Now 95 percent of teens say they either have a smartphone or access to one. That number is up from 73 percent the last time Pew conducted the poll.
And 45 percent of those polled say they use the internet “almost constantly,” which has increased more than 20 percent.
Pew last surveyed American teens’ use of social media in 2015, and the new study shows some changes in the platforms they use.
For one, Facebook is no longer the dominant social media platform for teens. In the last survey, 71 percent said they used Facebook, with 52 percent using Instagram, and 41 percent using Snapchat.
The latter two platforms have seen big increases in their teen user bases, while Facebook has declined by 20 percent.
Teens use Twitter and Tumblr at around the same rates they reported in 2015, the survey found.
About a third of those surveyed said they used Snapchat and YouTube most often, while only 10 percent said the same of Facebook. Even fewer reported Twitter, Reddit and Tumblr as their most-visited site.
There does not appear to be a clear consensus about how they believe social media affects them.
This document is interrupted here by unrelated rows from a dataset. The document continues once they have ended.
ML estimates for known or invented materials.

Ca2ZnMoN4 in Pmn21, N on Ca's site, in the growth that favours it most; ML-r²SCAN with HSE06 band edges (remark: further charges may be stable); defect formation energy E^f for a mid-gap Fermi level 4.3 eV
Y3InSe6 in R3, (10-14) surface; ML-r2SCAN; γ_surf 0.5 J/m²
(112)-oriented Pd₃Au₄Ga₇ surface in Immm; an ML model of the study of adsorption in HSE06 (starting from r²SCAN's structures); HSE06 adsorption energy of H 0.0 eV
Y₃Hf₈TaC₄ in P2/m; ML-r2SCAN; shear modulus G 62 GPa
ZnTiO₃ (zinc metatitanate) in R3̄, (101̄1)-oriented surface, from the bulk band edges; ML-r2SCAN; valence band maximum below the vacuum level 7.5 eV
SnSe₂(0001)/BaTe₃(101) junction; ML-r²SCAN+rVV10 with HSE06 band edges; valence-band offset (SnSe₂ minus BaTe₃) -0.7 eV
Nb₅Sn in C2/m; ML-r2SCAN; predicted energy band gap 0.0 eV
ordered Mg₀.₅Zn₀.₅Se in Pmn2₁, Cr_Mg center; an ML model of the study of a defect (r²SCAN, against HSE06's band edges) (remark: further charges may be stable); defect formation energy at mid-gap under the most favorable growth conditions 0.8 eV
(0001)-oriented HfP₂O₆F₂ surface in P3̄m1; ML-r2SCAN; valence band maximum below the vacuum level 8.2 eV
AlSnAu₆ in I4̄; ML-r2SCAN; B_0 118 GPa
Sb4AuBr7 in C2/m; ML-r²SCAN+U+rVV10; CBM effective mass 0.4 mₑ
Cu₂Sb on an AlP(001) substrate; ML-r2SCAN; interfacial energy per unit area (γ_int) 0.8 J/m²
Cs₄Li₃TaAs₄ in I4̄2m, V_Cs center; ML-r²SCAN with HSE06 band edges (remark: further charges may be stable); E(-/0) - E_VBM 0.2 eV
YScO₃/K₀.₅Ag₀.₅NbO₃ heterojunction on a (001) BaTiO₃ substrate; an ML model of a dielectric-dependent hybrid with spin–orbit coupling (remark: this method failed a lab check); valence-band offset (YScO₃ minus K₀.₅Ag₀.₅NbO₃) -0.4 eV
TiVB₄ in Pbam, Vac_B⁰ center, B-rich; ML-r2SCAN; energy of formation 1.7 eV
Zr6Ir2As in Immm; ML-r2SCAN; ΔH_f -0.8 eV/atom
KAg5S4 in P-1; ML-r²SCAN+rVV10; plasma energy 1.4 eV
(111)-oriented MnCo surface in P4/mmm; ML-r2SCAN; work function 4.6 eV
Hg₅Se₃Br₄ in C2/m; ML-r2SCAN; CBM effective mass 0.3 mₑ
Cs₃ThF₇ in Cm; ML-r2SCAN; B_0 28 GPa
Zr3N4 in I-43d, N vacancy; ML-HSE06 (remark: further charges may be stable); E(0/+) - E_VBM 1.5 eV
a-Si₀.₈Ga₀.₂O₁.₆₃N₀.₁₈/ML WS₂; ML-r²SCAN with hybrid band edges (remark: a learned potential made the glass; this method failed a lab check); conduction-band offset (Si₀.₈Ga₀.₂O₁.₆₃N₀.₁₈ minus WS₂) 1.8 eV
HfNi₂Ga on a GaAs(001) substrate; ML-r²SCAN with HSE06 band edges (remark: this method failed a lab check); Schottky barrier to the conduction band 0.5 eV
åkermanite (dicalcium magnesium disilicate); ML-r²SCAN+rVV10; predicted energy band gap 5.2 eV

| Formula | Symmetry | Theory | n(0) |
|---|---|---|---|
| ThTa$_4$O$_{12}$ | I4$_1$/acd, tetragonal | ML-r2SCAN shifted to the HSE06 gap | 2.1 |
| FrMgF$_6$ | P$\bar{1}$, triclinic | ML-r2SCAN+U shifted to the HSE06 gap | 1.6 |
| AlInH$_{12}$C$_{14}$O$_4$ | C2, monoclinic | ML-r2SCAN+rVV10 shifted to the HSE06 gap | 1.7 |
| YAgS$_2$ | P2$_1$/c, monoclinic | ML-r2SCAN shifted to the HSE06 gap | 2.6 |
| BaTb$_2$TaGaO$_8$ | P6$_3$mc, hexagonal | ML-r2SCAN shifted to the HSE06 gap | 2.0 |
| Cs$_2$Sr$_3$Sn$_6$S$_{11}$ | P222, orthorhombic | ML-r2SCAN+rVV10 shifted to the HSE06 gap | 2.6 |
| Ca$_9$Cr$_2$As$_4$N$_4$ | Aea2, orthorhombic | ML-r2SCAN shifted to the HSE06 gap | 3.0 |
| Cr2Ni3SnPbO13 | P21 | ML-r2SCAN+U shifted to the HSE06 gap | 2.4 |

| Compound | Method | VBO (film − the substrate) [eV] |
|---|---|---|
| trigonal CaMg₂Bi₂ (101̄1) on trigonal Te (101̄0) | ML-r2SCAN+rVV10 with HSE06 band edges | 0.68 |
| Ruddlesden-Popper Ba₂ZrS₄ (001) on trigonal MgAl₂C₂ (101̄1) | ML-r2SCAN+rVV10 with HSE06 band edges | -1.60 |
| P63/mmc K3As(0001) on C2/c Ba2ZnO3(001) | ML-r2SCAN+rVV10 with HSE06 band edges | 2.57 |
| tetragonal SrMoO₄ (001) on cubic ZrO₂ (110) | ML-r2SCAN+rVV10 with HSE06 band edges | -1.34 |
| β-ThCl₄ (001) on cubic AlAs (110) | ML-r2SCAN+rVV10 with HSE06 band edges | -2.95 |
| trigonal SnSe₂ (0001) on cubic Cs₂TeCl₆ (100) | ML-r2SCAN+rVV10 with HSE06 band edges | -0.48 |
| monoclinic PbTi₃O₇ (001) on X₁-La₂SiO₅ (010) | ML-r2SCAN+rVV10 with HSE06 band edges | 0.77 |
| scheelite-type HfGeO₄ (001) on TiO₂ (110) [P4₂/mnm] | ML-r2SCAN+rVV10 with HSE06 band edges | -1.00 |
| tetragonal K₂PtCl₄ (001) on cubic C (111) | ML-r2SCAN+rVV10 with HSE06 band edges | 1.85 |
| cubic MgAl₂O₄ (110) on rhombohedral GeTe (112̄0) | ML-r2SCAN+rVV10 with HSE06 band edges | -4.03 |
| orthorhombic MoO₃ (100) on cubic SrTiO₃ (100) | ML-r2SCAN+rVV10 with HSE06 band edges | -2.04 |
| rhombohedral BiI₃ (0001) on monoclinic Te₂O₅ (100), lattice match 3 | ML-r2SCAN+rVV10 with HSE06 band edges | 2.18 |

Q: What does ML-DFT (r2SCAN) give for La1 Nb1 Y1 [#156]?
A: The width of hyperbolic range is 0.000 eV.

Task: estimate the ML-DFT (r2SCAN) result for CaMgFe [Pnma].
Answer: cohesive energy with spin-orbit coupling 2.66 eV/atom

Task: estimate the ML-DFT (r2SCAN) result for Ca4BiO5 [I4/m].
Answer: reflectance (633 nm) 13.6 %

Task: estimate the ML-DFT (r2SCAN) result for F4 In1 Zr1 [#62].
Answer: mean longitudinal polar phonon 31.9 meV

orthorhombic ordered In₀.₁₂₅Ga₀.₇₅Al₀.₁₂₅ (Amm2, no. 38) by ML-r²SCAN → plasma frequency ω_p 9.48 eV
monoclinic La₈VIrAu₂ (P2/m, no. 10) by ML-r²SCAN → plasma frequency ω_p 1.97 eV
monoclinic Zr₃Np₂C₂N₂ (C2/m, no. 12) by ML-r²SCAN → plasma frequency ω_p 2.07 eV
orthorhombic YPb₂Ge (Cmcm, no. 63) by ML-r²SCAN → plasma frequency ω_p 4.57 eV
trigonal Hf₂Ni₆Al (P3̄m1, no. 164) by ML-r²SCAN → plasma frequency ω_p 3.62 eV
tetragonal Co₂IrO₄ (P4̄m2, no. 115) by ML-r²SCAN+U → plasma frequency ω_p 1.71 eV
monoclinic MgZnAl (C2/m, no. 12) by ML-r²SCAN → plasma frequency ω_p 7.59 eV
monoclinic BiPtTiO₆ (P2₁/c, no. 14) by ML-r²SCAN → plasma frequency ω_p 1.38 eV
tetragonal Mo₃NbAl₁₂ (P4mm, no. 99) by ML-r²SCAN → plasma frequency ω_p 2.09 eV
TaCoRhAg (Pmmm) by ML-r²SCAN → plasma frequency ω_p 2.70 eV
Sc2WB6 (P63/mmc) by ML-r²SCAN → plasma frequency ω_p 3.15 eV
cubic MgHfCuRu (F4̄3m, no. 216) by ML-r²SCAN → plasma frequency ω_p 5.29 eV
orthorhombic Ho₃Zn₂Cu₂Sn₄ (Imma, no. 74) by ML-r²SCAN → plasma frequency ω_p 3.07 eV
trigonal IrGe₄ (P3₁21, no. 152) by ML-r²SCAN → plasma frequency ω_p 2.08 eV
monoclinic Sc₇Zn₂CuAs₃ (C2/m, no. 12) by ML-r²SCAN → plasma frequency ω_p 1.99 eV
rhombohedral HfTa₂Pd₉ (R3̄m, no. 166) by ML-r²SCAN → plasma frequency ω_p 3.08 eV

# Machine-learning estimates for materials that may not exist (not first-principles results)

When tetragonal Au$_{6}$Cu$_{10}$Ga$_{3}$Hf$_{2}$ in I4mm is calculated with ML-r²SCAN, the plasma energy is 4.11 eV.
We ran ML-r²SCAN on a monoclinic AlMgCa$_{3}$(100) slab in Cm and found that its E$_{vac}$ − E$_{F}$ is 2.81 eV.
We ran ML-r2SCAN+rVV10 on non-crystalline Si$_{0.83}$P$_{0.11}$B$_{0.06}$O$_{2.02}$ (remark: a learned potential made the glass) and found that its Young's modulus E is 61 GPa.
When the In$_{0.125}$Al$_{0.1875}$Ga$_{0.6875}$As/MgSe$_{0.5}$S$_{0.5}$ interface on a (110) GaAs substrate is calculated with ML-HSE06 with spin–orbit coupling (remark: this method failed a lab check), the barrier height for electrons going from the first layer to the second layer is 0.34 eV.
We ran ML-r²SCAN on cubic AlPd$_{6}$Li in Fm-3m and found that its enthalpy of formation is -0.42 eV atom⁻¹.
We ran ML-HSE on monoclinic V$_{5}$PN$_{2}$O$_{4}$F$_{7}$ in Cm and found that its estimated energy gap is 1.90 eV.
When EuSi$_{2}$ on CdSe(0001) is calculated with ML-r²SCAN, the interfacial energy is -1.19 J/m².
When the TiN(001)/IrO$_{2}$(110) interface is calculated with ML-r2SCAN+rVV10 (remark: this method failed a lab check), the work of separation is 2.96 J/m².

compound  space group  method  predicted band gap [eV]
Ca3Ni18AsO16  I4/mmm, No. 139  ML-r2SCAN  0.00
Mn4Pt3  Immm, No. 71  ML-r2SCAN  0.00
ZnNiVO(AsO4)2  Pnma, No. 62  ML-r²SCAN+U  1.93
NbNi4B2  Cmmm, No. 65  ML-r2SCAN  0.00
PbIr2(SeO3)4  P1  ML-r2SCAN  1.53
YHg3Sb5Se6S6  Cm, No. 8  ML-r²SCANh  1.73
Ni4CuSn  C2/m, No. 12  ML-r2SCAN  0.00
La2Pt2As  Cmmm  ML-r2SCAN  0.00
Ga2SeAs  P-3m1, No. 164  ML-r²SCAN+rVV10  0.92
Y3Pd4As4  Immm  ML-r2SCAN  0.00
Sc2GeSe5  C2/m, No. 12  ML-r²SCAN+rVV10  0.92
Fe8Au  I4/mmm  ML-r2SCAN  0.00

# Values estimated by a neural network (not first-principles results)

Formula, Symmetry, Case, Theory, Remark, Result
amorphous Ge0.46Te0.4Sb0.1Si0.04, -, -, ML-r²SCAN+D3, a learned potential made the glass, energy of formation (E_form) 0.1 eV atom⁻¹
"Pm-3m YAg(100) on P63/mmc Ru(10-10), fit 2", -, -, ML-r²SCAN+rVV10, this method failed a lab check, W_sep 4.1 J m⁻²
tetragonal As12 Cd1 Hg3 Zn2, P4mm, -, ML-r2SCAN, -, estimated E_g 0.3 eV
"Zr5Te4 (110)/Cs2PtC2 (10-10), lattice match 2", -, -, ML-r²SCAN+rVV10 with HSE06 band edges, this method failed a lab check, electron Schottky barrier 1.3 eV
Zn (0001) on top of Sr-terminated SrHfO3 (010), -, -, ML-r²SCAN+rVV10 with HSE06 band edges, -, electron Schottky barrier 2.4 eV
hexagonal Ca1 Ge2 Si1, P6_3/mmc, "germanium–silicon anti-site defect pair, charge: 0", ML-r2SCAN, -, energy cost of swapping two nearby atoms 0.0 eV
amorphous Al0.44B0.23Ta0.19Si0.14O1.76, -, -, ML-r²SCAN+rVV10, a learned potential made the glass, formation energy relative to the pure elements -3.0 eV atom⁻¹
monoclinic C2 Ge4 K3 O13 Sc1, C2/m, -, ML-r2SCAN, -, effective mass of holes 8 m₀
"junction between Cd0.25Mg0.75Se and In0.875Al0.125As0.0625P0.9375, (001) orientation, at the in-plane lattice constant of MgSe", -, -, ML-HSE06 + spin-orbit coupling, this method failed a lab check, conduction band step from the first layer to the second layer -0.3 eV
InGaAs2–amorphous Al0.7Zr0.3O1.65 interface, -, -, ML-r²SCAN with hybrid band edges, a learned potential made the glass; this method failed a lab check, conduction band offset (insulator minus the semiconductor) 3.0 eV
Ca4HfZrO8, Pbam, -, ML-r2SCAN, -, formation energy -3.5 eV atom⁻¹
trigonal Bi7 Nb1 O48 Ru16, P-31m, -, ML-r2SCAN, -, bulk modulus 139 GPa
rhombohedral ordered Ba3As0.5P1.5, R3, (01-12) facet, ML-r2SCAN, -, IP 2.7 eV
monoclinic Mo2 Te6 V1, C2/m, -, ML-r²SCAN+rVV10, -, shear modulus 22 GPa
rhombohedral Be3 Ge8 Sb4 Te17, R-3m, point defect Mn_Be, ML-HSE06, further charges may be stable, charge-state transition level (+/0) referenced to the VBM 0.0 eV
monoclinic B7 Ir1 Mg16 N24, Pm, -, ML-r²SCANh, -, formation energy -0.9 eV atom⁻¹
Estimates, from a fitted model

Columns: ML-estimated bulk modulus [GPa]; ML-estimated melting point [kelvin]; ML-estimated linear coefficient of thermal expansion [10⁻⁶/K]; ML-estimated Debye temperature [K]; ML-estimated atomic volume [Å³ per atom]
Co-Ni-Al compound CoNi2Al = 170 1585 14 444 11.52
magnesium manganese chromium oxide (Mg0.24Mn0.76Cr2O4) = 200 2274 5.7 570 10.63
cesium strontium rhenium hydride (CsSr2Re2H19) = 20 682 27 255 11.38
Gd-Nd-Bi compound Gd0.75Nd0.25Bi = 57 1954 12 183 31.9
manganese bismuth oxide (MnBi2O4) = 53 1243 9 240 16.09
yttrium lanthanum bromide (Y0.7La0.3Br3) = 22 964 22 156 33.4
La2Zr1.75Ce0.25O7 = 160 2458 9 479 14.17
Gd6AlSiN4 = 110 2147 10 351 18.20
lithium yttrium iodide (Li5YI8) (Cmmm, #65) = 16 789 45 164 31.3
SbMo2 (Pnnm, #58) = 170 1733 9 329 17.76
NaFe2HS2O7 = 49 908 16 404 12.17
NaPO2 = 36 822 25 392 13.83
Hf6BrO = 130 2145 9 227 19.38
SrCu3B0.352Ga0.088 = 71 1105 17 259 17.58
AgFe(CO3)2 = 90 1002 12 390 10.81
Ca-Gd compound CaGd = 24 1234 19 182 37.9
Ga2Fe3Si3O12 = 170 1633 5.7 622 9.87
La2TaNbO8 = 130 2082 9 392 13.73
TiIr2 = 270 2282 8 344 14.78
BInTiZr (P63/mmc) = 120 1763 9 384 16.73
NaCr(SiS3)2 = 37 1212 14 316 20.5
Al4Te9S3 = 24 915 18 180 29.3
YbAsSb2Cl2O6 = 41 1076 12 260 17.49
nickel ruthenium fluoride (NiRuF6) = 29 896 18 327 12.33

Ba2EuPaO6 (100) surface (space group P-1, #2), from the bulk band edges by ML-DFT (r2SCAN) → E_vac − E_VBM 4.15 eV
NiV2O6 (010) surface (space group Pbcn, #60), from the bulk band edges by ML-hybrid DFT (HSE06) → E_vac − E_VBM 8.96 eV
Y2CaHfO6 (space group P21/c), (010) surface, from the bulk band edges by ML-DFT (r2SCAN) → E_vac − E_VBM 6.31 eV
K2Sr3Br8 (11-1) surface (space group C2/m, #12), from the bulk band edges by ML-r2SCAN+rVV10 → E_vac − E_VBM 6.95 eV
In2Ti2O7 (110) surface (space group C2/m, #12), from the bulk band edges by ML-hybrid DFT (HSE06) → E_vac − E_VBM 8.57 eV
LaOBr (100) surface (space group P4/nmm, #129), from the bulk band edges by ML-DFT (r2SCAN) → E_vac − E_VBM 5.82 eV
Ba3WO6 (100) surface (space group P-1, #2), from the bulk band edges by ML-hybrid DFT (HSE06) → E_vac − E_VBM 5.28 eV
GaF3 (110) surface (space group Cmcm, #63), from the bulk band edges by ML-hybrid DFT (HSE06) → E_vac − E_VBM 12.06 eV
Ca2SnSe3 (017) surface (space group Immm, #71), from the bulk band edges by ML-r2SCAN+rVV10 → E_vac − E_VBM 4.25 eV
NaSbO2F2 (space group P21/c), (10-1) surface, from the bulk band edges by ML-hybrid DFT (HSE06) → E_vac − E_VBM 9.25 eV
Ca2FeYO5 (space group Pnma), (301) surface, from the bulk band edges by ML-hybrid DFT (HSE06) → E_vac − E_VBM 5.39 eV
CaLaAgSe2S (011) surface (space group Cmcm, #63), from the bulk band edges by ML-r2SCAN+rVV10 → E_vac − E_VBM 5.85 eV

| Compound | Space group | Case | Theory | Remark | Result |
|---|---|---|---|---|---|
| SnInZnBaSe₅ | P3₁ | - | ML-HSEsol | without LO-TO splitting | highest-frequency Γ mode without LO–TO splitting 250 cm⁻¹ |
| ZrB₄ | P4/mbm | - | ML-DFT-r2SCAN | - | resistivity ρ at 300 K 21.4 μΩ cm |
| a-B₂₉Si₉.₂O₆₁.₈ | - | - | ML-DFT-r2SCAN | a learned potential made the glass | static dielectric constant ε0 3.64 |
| tetragonal Nb₃Si₂ (110) on top of tetragonal Cu₂CdSiTe₄ (001) | - | - | ML-r2SCAN+rVV10 with HSE06 band edges | this method failed a lab check | electron barrier height 0.74 eV |
| NbInBO₃N | P3 | (0001) facet | ML-DFT-r2SCAN | - | VBM depth below vacuum 4.94 eV |
| Cu with Hf in solid solution (650 K) | - | - | ML-DFT-r2SCAN | - | grain-boundary segregation free energy ΔG_seg -0.84 eV |
| ZnAl₇Os₄ | P4mm | - | ML-DFT-r2SCAN | - | predicted energy gap 0.00 eV |
| amorphous Al₂O₃ with a crystalline Ag₃AlN₄ metal gate | - | - | ML-DFT-r2SCAN | a learned potential made the glass; this method failed a lab check | metal gate effective work function 4.16 eV |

# Values estimated by a neural network for materials that may not exist

When PdSb2S2O4F12 [P-1, #2] is calculated with ML-r²SCAN+U+rVV10, the Pugh's ductility index (B/G) is 2.35.

We ran ML-r2SCAN on ZnPr2BaO5 [I4/mcm, #140] and found that its Pugh's ductility index (B/G) is 1.92.

When AgSc3Cu2 [R-3m, #166] is calculated with ML-r2SCAN, the Pugh's ductility index (B/G) is 2.46.

When Ca5Cu3 [P4/mmm] is calculated with ML-r2SCAN, the Pugh's ductility index (B/G) is 1.79.

When GaCr2AlSc4 [Amm2, #38] is calculated with ML-r2SCAN, the Pugh's ductility index (B/G) is 1.63.

We ran ML-r²SCAN+U on AlGaTe22Se6 [I-42m] and found that its Pugh's ductility index (B/G) is 2.30.

We ran ML-r2SCAN on IrY3 [Pnma, #62] and found that its Pugh's ductility index (B/G) is 2.85.

When Ni4AlC2Bi [P-6m2] is calculated with ML-r2SCAN, the Pugh's ductility index (B/G) is 2.93.

We ran ML-r2SCAN on RuCoCaSi2 [I-4m2, #119] and found that its Pugh's ductility index (B/G) is 1.52.

When Nb4Ni4La3O2 [I4/mmm, #139] is calculated with ML-r2SCAN, the Pugh's ductility index (B/G) is 2.53.

When C24H38Cu4Br6N4S4 [P-1, #2] is calculated with ML-r²SCAN+rVV10, the Pugh's ductility index (B/G) is 2.36.

We ran ML-r2SCAN on Sr3Li2La3NpAg3Se12 [C2/m] and found that its Pugh's ductility index (B/G) is 2.00.

We ran ML-r²SCAN+rVV10 on chromium antimony trisulfide [Pnma, #62] and found that its Pugh's ductility index (B/G) is 1.48.

When Tb2Ni2In [Cmmm] is calculated with ML-r2SCAN, the Pugh's ductility index (B/G) is 2.23.

We ran ML-r²SCAN+rVV10 on ZnCuBa2 [P6_3/mmc, #194] and found that its Pugh's ductility index (B/G) is 3.63.

We ran ML-r2SCAN on Rh6MoLi [P4/mmm, #123] and found that its Pugh's ductility index (B/G) is 1.81.

When EuSnWO6 [P-31c] is calculated with ML-r²SCAN+U, the Pugh's ductility index (B/G) is 2.41.

We ran ML-r2SCAN on MoGa3 [Imm2] and found that its Pugh's ductility index (B/G) is 1.69.

When Ga2CuPdSr [P-3m1, #164] is calculated with ML-r2SCAN, the Pugh's ductility index (B/G) is 2.68.

When V5Nb11 [P4/mmm] is calculated with ML-r2SCAN, the Pugh's ductility index (B/G) is 5.43.

We ran ML-r2SCAN on CaRu2Si [Cmcm, #63] and found that its Pugh's ductility index (B/G) is 2.25.

When Hf3PdNi2Te2Ga [Amm2] is calculated with ML-r2SCAN, the Pugh's ductility index (B/G) is 2.31.

When Ga2Ca2LiH5 [P4_2/nmc, #137] is calculated with ML-r2SCAN, the Pugh's ductility index (B/G) is 1.33.

We ran ML-r2SCAN on Pt3Cu4Co12Se25 [Pm, #6] and found that its Pugh's ductility index (B/G) is 2.38.

We ran ML-r2SCAN on Al2Zr4CuSc [R-3m, #166] and found that its Pugh's ductility index (B/G) is 2.43.

We ran ML-r2SCAN on Ti18Ga3Fe8Pt13 [Pm-3] and found that its Pugh's ductility index (B/G) is 2.51.

When O6H3N2SBr [P-1, #2] is calculated with ML-r²SCAN+rVV10, the Pugh's ductility index (B/G) is 1.90.

We ran ML-r2SCAN on Zn3Pd2OsSc3 [Cmme, #67] and found that its Pugh's ductility index (B/G) is 3.04.

When C13H12KN3S2 [P-1, #2] is calculated with ML-r²SCAN+rVV10, the Pugh's ductility index (B/G) is 2.43.

We ran ML-r2SCAN on Zn3EuC [Pm-3m, #221] and found that its Pugh's ductility index (B/G) is 1.71.

We ran ML-r2SCAN on Gd3Y2Tl5InIr2 [C2/c] and found that its Pugh's ductility index (B/G) is 2.32.

When InRh6Ge [Pm-3, #200] is calculated with ML-r2SCAN, the Pugh's ductility index (B/G) is 2.62.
Formula  Space group  Case  Method  Result
La23Ho5ZnSe36  P-3m1  (20-21) surface  ML-r²SCAN  surface energy γ 0.6 J/m²
Pb (111) on a MgWO4 (−111) substrate  -  -  ML-r2SCAN+rVV10 with HSE06 band edges  Ec − EF at the interface 0.4 eV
CsLiMgO₂ (P4/mmm) | ML-r2SCANh | total (electronic + ionic) dielectric constant 10.4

| Crystal | Symmetry | Case | Theory | Remark | Result |
|---|---|---|---|---|---|
| a-Zn₆Sb₆₆Te₁₂S₁₆ (at.%) | - | - | ML-r2SCAN meta-GGA | a learned potential made the glass | static dielectric constant 39.6 |
| Cu₂W₃Ge | P6₃/mmc | - | ML-r2SCAN meta-GGA | - | bulk modulus 236 GPa |
| Cd₀.₃₇₅Mg₀.₆₂₅Se₀.₀₆₂₅Te₀.₉₃₇₅/CdS heterostructure grown on HgTe(001) | - | - | ML-HSE06 with spin–orbit coupling | this method failed a lab check | electron barrier from the first layer into the second -1.17 eV |
| K5Ni5Br9Cl6 | Pmc21 | - | ML-r²SCAN+U+rVV10 | without LO-TO splitting | highest zone-center phonon frequency 307 cm-1 |
| Ba₃NaIO₇ | Cmcm | - | ML-HSE06 hybrid DFT | - | predicted band gap 4.16 eV |
| CsLaScThTe2 | P4mm | - | ML-r2SCAN meta-GGA | - | shear modulus 19.6 GPa |
| Co₂Nd₄O₉ | P3̄ | - | ML-r2SCAN meta-GGA | - | mean lattice thermal conductivity with one isotope of each element at 300 K by the Boltzmann equation in r2SCAN 2.52 W/(m K) |
| Ho₂CTe | R3̄m | (101̄7) facet | ML-DFT (PBEsol) | - | work function 4.19 eV |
Within ML-r2SCAN, B0.7O0.05H0.25 glass (ρ = 2.113 g/cm³) (remark: a learned potential made the glass) is found to have a static relative permittivity of 10.8.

The largest share of those surveyed – 45 percent – said that the effect of social media is neither positive nor negative.
Of the 24 percent who reported that social media had a mostly negative effect, their top reasons included bullying/rumor spreading, lack of in-person contact and unrealistic views of others’ lives.
“I feel that social media can make people my age feel less lonely or alone,” one 15-year-old girl said. “It creates a space where you can interact with people.”
Income levels are also instructive in the survey. While smartphones proliferate across gender, race and class, teens from lower income families tend to have less access to home computers.
And people from lower socioeconomic backgrounds use Facebook more than those from families with higher incomes, the study found.
The researchers interviewed more than 1,000 parents from randomly selected households with teenagers between the ages of 13 and 17 and almost 750 teens for the survey between March and April of this year.
There is still no scientific consensus about how smartphones affect developing teenage brains, but recent research has raised alarm about possible negative effects.
A 2016 UCLA study showed that teens’ brains showed the same sort of electrical activity related to the “reward” of eating chocolate or winning money when they saw their social media posts being “liked.”
And a study published earlier this year in Nature Communications concluded that teens’ heightened sensitivity to acceptance and rejection “may make them specifically reactive to emotion-arousing media,” and that neuroscientific developments could help address some of the associated issues.